The IPO market is beginning to show signs of recovery. While uncertainty hangs over equity markets as a whole, many analysts are taking encouragement from post-IPO pricing well above the initial list. Some anticipate a surge in IPOs as companies proceed with offerings postponed from 2001.
As the market recovers, one common indicator of success that many IPO watchers continue to apply is the increase in share price on the first day of trading. During the 1990s IPO boom, some considered a two-digit increase to be the measure of IPO success. Others drew a benchmark from so-called daily doublers, or IPOs that doubled their share price on day one. True, an argument can be made that some measure of underpricing is appropriate compensation for first-round investors who face levels of risk that they would not face for secondary offerings.1 But even then, from the perspective of issuing shareholders, an excessive first-day jump should be viewed as a measure of the mispricing and failure of an IPO, rather than as a measure of its success.

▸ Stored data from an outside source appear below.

Pd2In7Sn3 [P3m1]; DFT-PBEsol; volumetric mass density 7.663 g/cc; mean nearest-neighbour distance 2.839 Å; length of lattice vector a 4.439 Å; c 17.43 Å; mean distance between the In site and its first-shell neighbors 3.429 Å
Ta3 V8 W1 [R3m], (0001) plane strained biaxially by +2.4%, remaining dimensions unchanged; PET-OMat-S (machine-learned potential); strain energy 22.55 meV per atom; average of the two in-plane principal stresses (tension taken as positive) 9.601 GPa
Mo1 N2 Zr1 [P4/mmm]; PET-OMat-S (machine-learned potential); bulk modulus K 272 GPa
Ba2 Cu1 Se3 [P-6]; SevenNet-l3i5 (machine-learned potential) (remark: without LO-TO splitting); maximum zone-center phonon frequency (no LO-TO splitting) 231 cm^-1
In3Al3P5As [P3m1]; DFT-PBEsol (remark: doubtful); m<sub>e</sub>* 0.16 mₑ
C1 Si3 [R3m], under uniaxial strain of -3% in the [0001] direction, other dimensions fixed; LDA (VWN); electronic density of states near the Fermi level (within about 0.2 eV) 0.210 states/eV per atom; Fermi velocity averaged over the Fermi surface 7.881 10⁵ m/s
As3 Cd4 Cu1 [P-6m2]; DFT-PBEsol; length of lattice vector a 4.707 Å; c 8.792 Å; volumetric mass density 7.263 g/cc; mean nearest-neighbour distance 2.728 Å
HfSnSi2O8 [P2], +2% biaxial strain in the (010) plane; DFT (LDA); calculated energy band gap 3.06 eV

No question, extremes such as Theglobe.com’s November 1998 IPO, with first day returns over 300 percent, helped to firmly establish an industry norm of significant IPO underpricing—offering shares at prices far below the expected first-day closing price. On average, IPOs were underpriced by only 11 percent between 1990 and 1998, but that gap soared to almost 70 percent during 1999 and 2000. Indeed, the enormous jumps of the 1990s have even sparked regulators to scrutinize numerous deals. Whether driven by capital market inefficiencies or inappropriate pricing, the fact is that issuing shareholders probably got short shrift. In 1999 and 2000 alone corporate America left more than $60 billion on the table2 —money that could have been invested in the development of the newly listed companies.
How should IPO success be measured? To answer that question we examined 230 IPOs around the world between 1991 and 2000, ranging from $50 million to $18 billion. We included a broad selection of IPO situations: new dot-com companies, established private companies and family-owned businesses, and spin-offs of larger corporations or state-owned companies. Within this range we sought common measures of IPO success across business sectors, economic cycles, and sources of offered assets in strong and weak markets. We analyzed financial data and detailed offer prospectus information, and conducted interviews to clarify and interpret the results.

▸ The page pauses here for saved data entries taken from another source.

Calculated properties

crystal  symmetry  system  functional  remark  result  observed
ordered Ge0.5Sn0.25Si0.25O2  Immm, #71  (010) plane strained biaxially by -0.8%  MACE-MPA-0 (machine-learned potential)  -  volume per atom 10 A^3/atom  -
Al2B4N3As3  P3m1, #156  same cell size and shape as Al2B4N3P3  rev-vdW-DF2  doubtful  DOS within ~0.4 eV of E_F 0.300 states/eV per atom  -
Ca3NAs  Pm-3m, #221  -  SevenNet-0 (machine-learned potential)  -  volume per atom 22 A^3/atom  Ca3NAs (Pnma): volume = 21.59 Å³/atom (diffraction)
NiSc2Ba2O6  I4mm, #107  -  PBE+U  -  formation energy per atom -3.1 eV per atom  -
Ru2LaKO6  P4/mmm, #123  -  PBE  doubtful  degree of spin polarisation around E_F 12.68 %; largest local spin magnetic moment μ_spin 0.337 μ_B  -
ordered CdS0.5Se0.5  P3m1, #156  -  PET-OMAD-S (machine-learned potential)  -  lowest zone-centre optic mode frequency (negative when imaginary) 36.25 1/cm  -
CoPtO2 delafossite  -  -  PET-OMat-S (machine-learned potential)  -  volume per atom 10 A^3/atom  -
PtWS4  P2/m, #10  pressurized to 1.5 GPa  rVV10  -  volume per atom 19 A^3/atom  -
AlB2N2As  Cm, #8  -  PBEsol  doubtful  hole conductivity effective mass (directional harmonic mean) 1.112 m_e  -
RhW  P4/mmm, #123  -  PET-MAD-S 1.6 (machine-learned potential)  -  volume per atom 15 A^3/atom  -
NbTiHf2N4  Pmmm, #47  -  RPBE  doubtful: it includes the strain energy of another functional's geometry  formation energy per atom -1.5 eV per atom  -
In2BAlSb4  P-4m2  -  MACE-MPA-0 (machine-learned potential)  -  volume per atom 30 A^3/atom  -
KNaH2Te2  Pm  -  LDA+U  -  hole conductivity effective mass (directional harmonic mean) 0.578 m_e  -
IrLaCsO4  I4mm, #107  -  rSCAN  -  theoretical band gap 0.0 eV  -
Si8C3Ge5  Cm  -  MS2  -  theoretical band gap 0.0 eV  -
ZnGeO2  Cmc21  -  PBEsol  -  volume per atom 12 A^3/atom  -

While there are obviously large differences in the number and types of activities involved for the myriad of IPO situations, we developed a new, practical way to measure an IPO’s success that eschews the goal of a huge first-day leap in share price. We view it as a more valuable metric because it takes into account a company’s longer-term competitiveness and the degree to which both new and existing shareholders are fairly compensated.
Our metric comprises two parts:
1. Market Competitiveness: relative company value equal to or higher than industry peers.
Within 30 days of the IPO, the company’s market capitalization should be at or above the level of its industry peers. For companies in banking and financial services, for example, relative company value may be measured as market-to-book value of equity. For industrial companies, multiples such as market value of equity over earnings, entity value over EBITDA3 or cash flow may be more appropriate. This relative value expresses a company’s competitiveness in the capital markets. Investors can thus use it as a guide to better understand a company’s continuing ability to attract funding.
Using this measure, 50 percent of the IPOs from the 1990s considered highly successful by the first-day jump measure (i.e., greater than 20 percent jump) would actually have been judged to have been failures. By contrast, 74 percent of the companies that proved strong relative to competitors after 30 days had less than a 20 percent first-day jump.
2. Market Pricing: Less than 20 percent change between offering price and 30-day post-IPO market capitalization.
Only an offering price that reflects the market value of the assets sold ensures that both new and issuing shareholders are fairly compensated. Market value should be measured 30 days after an IPO to allow the market time to fairly evaluate the assets on offer. Once again, using this measurement many IPOs considered successful during the 1990s generally appear to have been unfairly priced. Large first-day jumps translate into significant price changes over the first 30 days of trading and are thus a significant and inappropriate transfer of value to subscribers. Only a quarter of IPOs with first-day jumps exceeding 20 percent eventually settled within 100 percent to 120 percent of their IPO price 30 days later. Conversely, only 14 percent of IPOs that did settle within 100 percent to 120 percent of their IPO price after 30 days had seen a first-day jump exceeding 20 percent.
In fact, only 8 percent of all the IPOs we measured were both competitive in terms of relative value with industry peers and offered at a fair market price. That’s obviously not the kind of statistic that fits easily with the IPO hype that characterized the last bull market. But when the IPO game does return, it would be worth keeping in mind for those executives looking to take assets public in order to genuinely boost shareholder value.